* _Problem to solve_:
According to the quoted lines in the provenance email below, why is tracking the provenance of a data structure "not at all domain-specific"? Explain in one sentence.

* _Extract_:
W3C home > Mailing lists > Public > public-prov-wg@w3.org > January 2012

Re: PROV-ISSUE-198: Section 6.1 (PROV-DM as on Dec 5) [prov-dm]

From: Satya Sahoo <satya.sahoo@case.edu>
Date: Tue, 3 Jan 2012 11:10:11 -0500
Message-ID: <CAOMwk6w=dwmiDk60HhBCTAOnMvXFxBsgXBg+vd4nuoutjJvPdw@mail.gmail.com>
To: Paolo Missier <Paolo.Missier@ncl.ac.uk>
Cc: Provenance Working Group WG <public-prov-wg@w3.org>
Hi Paolo,
My responses are interleaved:

I am strongly in favour of introducing constructs that provide a way to
> track the provenance of a data structure. There is a ample evidence that
> tracking the evolution of data /along with its data container/ is useful.

I agree

> Indeed, the initial proposal was more ambitious and tried to capture
> operations on ordered trees. It was then revised "down" to a simple data
> structure.
>  I will argue that this is not at all domain-specific: the notion of a
> "data container" or data structure is not a domain, rather it's an integral
> part of what data provenance is about.

I agree that notion of data container is not domain-specific, but
part-whole relations between data and the data containers are domain
specific (workflows- sub workflows-atomic processes, information
artifact-file-folder etc.)

* _Dataset content_:
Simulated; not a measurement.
{"formula": "WO3", "space_group": "Cmcm", "property": "Seebeck coefficient against doping and temperature", "of": {"carriers": "electrons"}, "method": {"name": "Boltzmann equation at a constant relaxation time, on r²SCAN's bands with spin–orbit coupling", "program": "The DFT code and BoltzTraP2 26.3.1", "known_error": "In our only tests with gaps over 1 eV in r²SCAN, on three oxides and TiCoSb, whose gaps reach 2.2 eV, it fell short of all 14 measured coefficients, typically by a third."}, "notes": ["BoltzTraP2 interpolated the bands from 488 k-points that symmetry leaves distinct, and misses further points near the edges by about 1 meV.", "Each mass is that of one parabolic band with as many electrons and the same conductivity or Seebeck coefficient.", "The values without an axis are for grains of all orientations side by side.", "While one sign of carrier conducts, the coefficient depends on how the relaxation time changes with energy, and not on its length. The second set of values has scattering in proportion to the density of states, which in doped crystals missed measurements by more, nearly always falling short, and sometimes had the wrong sign.", "Doping only moves the Fermi level in the static crystal's bands, which is crude at 10²¹ per cm³. Phonon drag and polarons are left out, and whether the crystal can be so doped or so heated isn't calculated.", "The remaining notes are on the crystal's structure and ground state.", "The gap in r²SCAN is typically 20 to 30% too narrow, by our tests.", "With spin–orbit coupling a gap in r²SCAN is usually too narrow, so it needn't be nearer the real one than the gap without."], "caution": "Some of these results are doubtful; see the notes after them.", "structure": {"cell": {"a": 5.469, "b": 5.505, "c": 7.431}, "sites": [["W", "4c", 0, 0.0637, 0.25], ["O", "4a", 0, 0, 0], ["O", "8g", 0.2526, 0.7699, 0.25]], "relaxed_in": "r²SCAN", "starting_structure": "a calculated one from the Materials Project"}, "values": {"net_doping_per_cm3": [1e+18, 1e+19, 1e+20, 1e+21], "seebeck_coefficient_microvolt_per_K": {"300 K": [-425, -240, -132, -42], "600 K": [-590, -396, -228, -80], "900 K": [-668, -471, -282, -110]}, "seebeck_coefficient_with_scattering_by_density_of_states_microvolt_per_K": {"300 K": [-344, -158, -30, -34], "600 K": [-461, -267, -111, -62], "900 K": [-549, -354, -181, -83]}, "seebeck_coefficient_by_axis_microvolt_per_K": {"a": {"300 K": [-417, -232, -133, -43], "600 K": [-589, -396, -230, -81], "900 K": [-670, -473, -285, -112]}, "b": {"300 K": [-420, -236, -137, -43], "600 K": [-594, -401, -234, -82], "900 K": [-674, -477, -288, -113]}, "c": {"300 K": [-430, -244, -131, -42], "600 K": [-590, -396, -225, -79], "900 K": [-666, -468, -279, -108]}}, "conductivity_over_relaxation_time_1e18_per_ohm_m_s": {"300 K": [0.062, 0.61, 5.6, 54], "600 K": [0.057, 0.57, 5.6, 53], "900 K": [0.055, 0.55, 5.4, 52]}, "conductivity_over_relaxation_time_by_axis_1e18_per_ohm_m_s": {"a": {"300 K": [0.036, 0.34, 3.0, 30], "600 K": [0.032, 0.31, 3.0, 30], "900 K": [0.03, 0.3, 3.0, 29]}, "b": {"300 K": [0.034, 0.33, 2.9, 31], "600 K": [0.031, 0.31, 3.1, 31], "900 K": [0.031, 0.31, 3.1, 30]}, "c": {"300 K": [0.12, 1.1, 11, 100], "600 K": [0.11, 1.1, 11, 98], "900 K": [0.1, 1.0, 10, 95]}}, "undoped_seebeck_coefficient_microvolt_per_K": {"900 K": -592}, "undoped_seebeck_coefficient_with_scattering_by_density_of_states_microvolt_per_K": {"900 K": -953}, "undoped_seebeck_coefficient_by_axis_microvolt_per_K": {"a": {"900 K": -359}, "b": {"900 K": -332}, "c": {"900 K": -776}}, "undoped_conductivity_over_relaxation_time_1e18_per_ohm_m_s": {"900 K": 0.00033}, "undoped_conductivity_over_relaxation_time_by_axis_1e18_per_ohm_m_s": {"a": {"900 K": 0.00021}, "b": {"900 K": 0.00021}, "c": {"900 K": 0.00057}}, "undoped_carriers_of_each_sign_per_cm3": {"900 K": 4700000000000000.0}, "fermi_level_above_the_conduction_band_bottom_eV": {"300 K": [-0.06, 0.01, 0.11, 0.31], "600 K": [-0.19, -0.07, 0.07, 0.3], "900 K": [-0.36, -0.18, 0.01, 0.29]}, "conductivity_mass_in_electron_masses": {"300 K": [0.46, 0.47, 0.5, 0.52], "600 K": [0.49, 0.49, 0.51, 0.53], "900 K": [0.51, 0.51, 0.52, 0.55]}, "seebeck_mass_in_electron_masses": {"300 K": [0.59, 0.63, 1.1, 1.4], "600 K": [1.1, 1.1, 1.3, 1.4], "900 K": [1.3, 1.3, 1.4, 1.3]}, "highest_power_factor_over_relaxation_time_1e10_W_per_m_K2_s": {"300 K": 18, "600 K": 43, "900 K": 68}, "doping_at_that_power_factor_per_cm3": {"300 K": 4e+20, "600 K": 4e+20, "900 K": 6e+20}, "seebeck_coefficient_at_that_power_factor_microvolt_per_K": {"300 K": -94, "600 K": -135, "900 K": -151}, "with_a_coefficient_of_at_least_100_microvolt_per_K": {"highest_power_factor_over_relaxation_time_1e10_W_per_m_K2_s": {"300 K": 17}, "doping_at_that_power_factor_per_cm3": {"300 K": 3e+20}, "seebeck_coefficient_at_that_power_factor_microvolt_per_K": {"300 K": -101}}, "gap_of_these_bands_eV": 1.76}, "ground_state": {"method": "r²SCAN", "program": "dft", "energy_above_hull_meV_per_atom": 0, "magnetic_order": "none"}, "notes_on_the_results": {"notes": ["The bands have a gap of 1.76 eV, against a gap of 1.90 eV without spin–orbit coupling.", "Within 0.3 eV of their bottom, the conduction bands have minima at Γ (one valley).", "The undoped values hang on the gap, and the coefficient above all on the assumption that electrons and holes have the same relaxation time. At 900 K they hold only for a perfect crystal, since a real one's defects can outnumber so few carriers. At 900 K the coefficient can be tens of μV/K off, since the sums count no state over 18 kT from the Fermi level. At 300 and 600 K the gap is too wide for the sums to give them.", "The highest power factor is sought among the dopings of 10¹⁷ to 10²¹ per cm³ that give the coefficient the carriers' own sign, and leave the Fermi level within 0.5 eV of the gap. At 300 K its coefficient is under 100 μV/K in size, so the carriers' own conduction of heat would leave a poor thermoelectric."]}, "run_times": {"this_property": ["r²SCAN+SOC single point with band energies, 3 runs (8 atoms, 72 k-points): from 8 s (bands at 80 k-points) to 20 s (bands at 291 k-points) on 16 vCPUs (AMD EPYC), summing to 42 s.", "BoltzTraP2, band interpolation and Boltzmann transport (8 atoms, 9 bands, 488 irreducible k-points): 10 s on 4 vCPUs (AMD EPYC).", "BoltzTraP2, band interpolation and search for valleys (8 atoms, 9 bands, 488 irreducible k-points): 6 s on 4 vCPUs (AMD EPYC).", "Together these used 12 vCPU-minutes."]}}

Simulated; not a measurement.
{"formula": "Cs2AgICl4", "space_group": "Imma", "property": "orbital make-up of the electronic states", "method": {"name": "r²SCAN+rVV10, with Löwdin's projections of the states", "program": "our DFT code", "known_error": "In our tests on 61 crystals, our DFT code and VASP agreed within 0.05 eV on a centre and 1 point on a share nine times in ten, but another choice of orbitals often changes a share by 10 to 60% of itself, and typically moves a centre by 0.1 eV, or by 0.3 for an early metal's d and 0.7 for a metal's p."}, "notes": ["Our DFT code projects the states on free atoms' orbitals, made orthogonal by Löwdin's method, and our own script averages over energy, so counts and shares are approximate.", "A shell's centre is the mean energy of the middle 80% of its filled states, over all its element's atoms, and its marks are the means around their 10% and 90% points. Its count includes its share of the bonds, so a formally empty shell has one too.", "Energies are from the valence-band top, and states are counted down to −12 eV, or −17 for Cs 5p, I 5p and Cl 3p. A shell may have gaps between its marks, so its centre is a mean and needn't be a level. Weight in a distant band can pull a mark far out, and the centre too.", "The shares of the highest filled and the lowest empty state are means over any states that are degenerate with them. Those within 0.3 eV can differ, since a flatter band nearby can outweigh that state.", "The rest of the states lies in shells that aren't named, such as most elements' outer s, or in no orbital, as between the atoms. Most metals' empty p shells aren't projected on, so their neighbours' counts and shares take in part of that weight.", "The empty d shell of Cs isn't projected on, so the other atoms' shares take in part of that weight.", "These states are calculated without spin–orbit coupling, which would split Cs 5p and I 5p.", "The remaining notes are on the crystal's structure and ground state.", "The gap of a halide in r²SCAN+rVV10 is typically 25 to 35% too narrow, by our tests.", "With spin–orbit coupling a gap in r²SCAN+rVV10 is usually too narrow, so it needn't be nearer the real one than the gap without."], "values": {"filled_shells": {"Cs 5p": {"electrons_per_atom": 6.0, "centre_eV": -7.56, "lower_mark_eV": -7.8, "upper_mark_eV": -7.1}, "Ag 4d": {"electrons_per_atom": 9.8, "centre_eV": -2.18, "lower_mark_eV": -3.5, "upper_mark_eV": -0.9}, "I 5p": {"electrons_per_atom": 4.8, "centre_eV": -1.47, "lower_mark_eV": -4.9, "upper_mark_eV": -0.2}, "Cl 3p": {"electrons_per_atom": 5.6, "centre_eV": -2.36, "lower_mark_eV": -4.1, "upper_mark_eV": -0.9}}, "shares_within_0.3_eV_of_the_valence_band_top_percent": {"I 5p": 71, "Cl 3p": 26, "Ag 4d": 2, "the rest": 1}, "shares_within_0.3_eV_of_the_conduction_band_bottom_percent": {"I 5p": 55, "Cl 3p": 32, "the rest": 13}, "shares_of_the_highest_filled_state_percent": {"I 5p": 80, "Cl 3p": 19}, "shares_of_the_lowest_empty_state_percent": {"I 5p": 53, "Cl 3p": 29, "the rest": 17}}, "structure": {"cell": {"a": 8.863, "b": 11.417, "c": 11.641}, "sites": [["Cs", "4a", 0, 0, 0], ["Cs", "4c", 0.25, 0.25, 0.25], ["Ag", "4b", 0, 0, 0.5], ["I", "4d", 0.25, 0.25, 0.75], ["Cl", "8h", 0, 0.0373, 0.3004], ["Cl", "8i", 0.2417, 0.25, 0.9701]], "relaxed_in": "r²SCAN+rVV10", "starting_structure": "a calculated one from the Alexandria database"}, "ground_state": {"method": "r²SCAN+rVV10", "program": "our DFT code", "energy_above_hull_meV_per_atom": 155, "magnetic_order": "none"}, "notes_on_the_results": {"notes": ["The highest energy at which Cs 5p holds most of the states is −7.15 eV, and the next band begins 2.10 eV above that.", "The remaining notes are on the crystal's structure and ground state.", "The crystal's relaxation began in space group C2/c with 16 atoms in the primitive cell, and ended within 0.03 Å of the higher symmetry of space group Imma."]}, "run_times": {"this_property": ["Our DFT code, r²SCAN+rVV10 single point with density of states (16 atoms, 36 k-points, 392-point k-mesh for the density of states): 85 s on 16 vCPUs (Intel Xeon)."]}}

* _Response for this exercise_:
The notion of a data container or data structure is an integral part of what data provenance is about, rather than a domain in itself.